I am unfamiliar with all the Github features and I will ask support to
create a private branch off the public repository. Meanwhile I needed a
repository so I just made everything private.
I do understand my library needs to be perfect before it is accepted but I
need to upgrade the ISO standards before submitting it to Boost (reverse of
the usual procedure).
I do understand also Root.Ptr is not trivial so I'm better off improving it
myself than spend time explaining it. But I will explain it and answer
questions after it is well tested.
But the benefits are there, hands down. It will also jumpstart C++ when
comparing to other languages.
What I don't understand is where is the whole memory management crew gone?

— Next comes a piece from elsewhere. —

Estimates, from a fitted model

# ML-estimated hardness [gigapascals]; ML-estimated bulk modulus B [GPa]; ML-estimated thermal expansion coefficient α [10⁻⁶/K]
Mo3O2 = 11.5, 260, 7.6
BPd = 9.8, 210, 10.6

Years ago there was at least 20 people fascinated about the subject. Now I
need to change oil before the engine starts.
Regards,
-Phil
Seth via Boost
On 14-08-17 14:04, Phil Bouchard via Boost wrote:
Once I am done then I'll make everything public again or if I create a new private repository for the parser then I can make root_ptr public.
warning: brief mode engaged
Creating a public repo is not costly. Just split it off now.
From where I'm sitting: on the one hand you seem to regret a lack of community adoption/support, and at the same time appear to manage simple things like repo availability upside-down. This just makes the project (i.e. you) appear untrustworthy, dilettant, intransparent or a combination of those.